Thursday, June 29, 2006

Gone baptizin'

So there's this peculiar church that I pass by and often wonder about. It's a huge, newer building, but it doesn't really have that churchy look about it and plus - it's conveniently mall-adjacent, folks! The kind of church that doesn't necessarily tell you their denomination and when asked, their cult church members' eyes just get shifty and they say "oh you know, just uhh... Christian."

I like keeping an eye on their sign-board, but really I can't help but read all the church signs that I come across. I reported back to The Beef yesterday that it said something about cravings and midnight like "Satisfy those midnight cravings for Jesus!" or maybe it was "Can't sleep? Got a midnight craving for Jesus? Now we're open til 4AM!" (Cut to a commercial of a guy getting up from tossing and turning in bed, mumbling to himself "Can't sleep. Must evangelize.") What's next? A drive-thru with "Hot, fresh Christ to go"? Maybe they share the same marketing people as Taco Bell. And as The Beef has said before "I just don't know how I feel about a church so big that it has it's own parking attendants."

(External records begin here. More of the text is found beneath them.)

Formula, Space group, Case, Method, Theoretical minimum direct band gap [eV]
Ba2OHI, -, "(100) film, film thickness ~12 Å, plane indexed on the ordered lattice, Sr replacing the outermost Ba atoms", HSE06, 4.245
2H delafossite AlCuO2, -, -, r2SCAN, 2.829
InNaSe2, R-3m, -, PBE0@PBE, 2.688
Zr3S2Se3Te, Cm, "sheet, 1-layer-thick film", HSE06+D3, 0.804
YSeF, P63/mmc, -, HSE06, 3.599
SrCa2Te3, P-3m1, -, GAM, 2.525
LiRbGeF6 (11-20) surface, P312, 5.2-Å-thick slab, HISS+SOC, 9.643
Zn2Cd3SeTe4 (010) surface, Imm2, 8.8-Å-thick slab, HSE06, 2.065
LiCl2 (100) surface, P-1, 17.5-Å-thick slab, HSE06, 4.239
HgBaKSb (110) surface, F-43m, 5.8-Å-thick slab, N12-SX, 1.593
HgK2Te2 (010) surface, C2/m, 7.0-Å-thick slab, r2SCAN+D3(BJ)-ATM, 2.292
BiPbCsCl6 (11-20) surface, P312, 11.0-Å-thick slab, HSE06, 4.291
ZnMg2O3, Cmc21, -, HSE06, 4.267
Cd5S2Te3, Imm2, -, HISS, 1.525
Li2RbF3 (100) surface, Immm, 3.8-Å-thick slab, HISS, 8.434
OsTaSb (110) surface, F-43m, 10.9-Å-thick slab, HSE06, 0.468
ZnPS3, R-3, "sheet, 4-layer stack", HSE06+D3, 3.724
Pb2HgBr4, C2/m, -, HSE12s, 1.980
Na6AsBi (11-20) surface, P-6m2, 7.9-Å-thick slab, HSE06, 0.245
SrBa2Cl6 (110) surface, Immm, 8.2-Å-thick slab, HSE06, 6.541
LaTlSSe, R3m, "(11-20) surface, 4.3 Å film", PBEsol, 2.402
Al3In2N5, C2, -, HISS, 3.829
CdHg2S3, I-4m2, "(100) surface, 4.1 Å film", HSE06, 2.277
PdRa2O3 (001) surface, Immm, 6.7-Å-thick slab, HSE06, 2.026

Simulation summary

ScGeSb in No. 129; DFT (PBEsol); E_f: -0.6 eV per atom
RbCN in Pmmn; TM; volume per atom: 25 Å3/atom
CsSbCl6 in R-3, -1.2% biaxial strain in the (0001) plane; PET-OMat-S (machine-learned potential); volume per atom: 34 Å3/atom
In₄NPAs₂ in No. 156; HSE06 hybrid DFT; bulk modulus: 70 GPa
RuPd3Al4 in Im-3m; PET-OMAD-S (machine-learned potential); bulk modulus: 171 GPa
Sb₂GaP₃ in No. 146; WC (remark: doubtful: it includes the strain energy of another functional's geometry); E_f: 0.2 eV per atom
CuFeSb in No. 129; r2SCAN meta-GGA; wavenumber of the lowest-lying optical phonon at the Brillouin zone centre (negative if imaginary): 83.58 cm⁻¹
ordered Mg₀.₄Cd₀.₆Se₀.₂Te₀.₈ in No. 160, biaxially strained by +2.4% in the (101̄0) plane; PET-MAD-S 1.6 (machine-learned potential) (remark: without LO-TO splitting); highest Γ-point phonon frequency: 295 cm⁻¹
ScNbO₄ in No. 88, same cell size and shape as LuNbO₄; HISS; calculated E_gap: 5.8 eV [measured: unstrained ScNbO4 (monoclinic wolframite-type, P2/c): band gap 4.8 eV (powder, UV-vis diffuse reflectance)]
AlCu in No. 11; r2SCAN+SOC; electronic DOS in a window of about ±0.4 eV centered on the Fermi energy: 0.251 states/eV per atom
CuAu-type NbIr, -0.5% axial strain in the [100] direction; OFR2; electronic DOS in a window of about ±0.2 eV centered on the Fermi energy: 0.803 states/eV per atom; average Fermi velocity: 6.240 10⁵ m/s; strain-induced change in total energy: 0.528 meV/atom; stress along the uniaxial loading direction (positive for tension): -1.889 GPa
Ga₂AlN₂Sb in No. 8; DFT (PBEsol); bulk modulus: 95 GPa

[hybrid DFT (HSE06)] Li3Fe4CrO8 (C2/m, No. 12): computed band gap = 0.80 eV
[hybrid DFT (HSE06)] LaTaN2 (Pnma, No. 62): computed band gap = 0.00 eV
[hybrid DFT (HSE06)] As8Se9 (R-3m, No. 166): computed band gap = 0.09 eV
[hybrid DFT (HSE06)] BiInO4 (Cmmm, No. 65): computed band gap = 0.73 eV
[hybrid DFT (HSE06)] Tl2CaPbO6 (R3, No. 146): computed band gap = 1.32 eV
[DFT (r2SCAN)] Zr3TiNb3N8 (R-3m): computed band gap = 0.00 eV
[DFT (r2SCAN)] Fr3Li2F5 (Fmm2, No. 42): computed band gap = 5.76 eV
[hybrid DFT (HSE06)] Rb2VCl5F (I4mm, No. 107): computed band gap = 2.73 eV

tetragonal CaAl2Se4 in I422, no. 97 by PBEsol -> mean electron effective mass 0.37 electron masses
orthorhombic HfSnO4 in Cmmm, no. 65, under biaxial strain of +1% in the (001) plane by r2SCAN -> energy relative to the unstrained cell 2.557 meV/atom, mean in-plane stress, positive in tension 3.606 GPa
trigonal LiInTe2 in P-3m1, no. 164, under uniaxial strain of -0.75% in the [11-20] direction by PET-OMat-S (machine-learned potential) -> volume 27.9 Å³ per atom
hexagonal MoN2 in P-6m2, no. 187, under biaxial strain of -2% in the (0001) plane by HSE06 -> theoretical band gap 1.58 eV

I dunno. Just seems a bit hokey to me, but to each their own.

3 comments:

The mini ninja said...

I know what you mean. But anything's better than "Got Jesus?"

I mean COME ON. Can't anyone come up with something original and not play off the Got Milk campaign?!

Nervous said...

Leslie - HA! You practically read my mind - I almost put in a little bit about them being one of those "Got Jesus?" kinds of churches. I know, I am SO ready for that trend of advertising to be over!

Peggasus said...

I hate those mega-things. I think they're more about entertainment than faith, because God forbid (!) they ever have any moments of silence, what with all the singin' and dancin' and clappin' and fallin' down that goes on in those places. But I admit I do watch it on late-night / early morning teevee sometimes, for laughs.

Oh, and money. They're all about money, too. I'm thinking about purchasing a vial of Holy Faith Mineral Water, because it will make all my dreams come true. People testify to its power all the time! Only $19.95!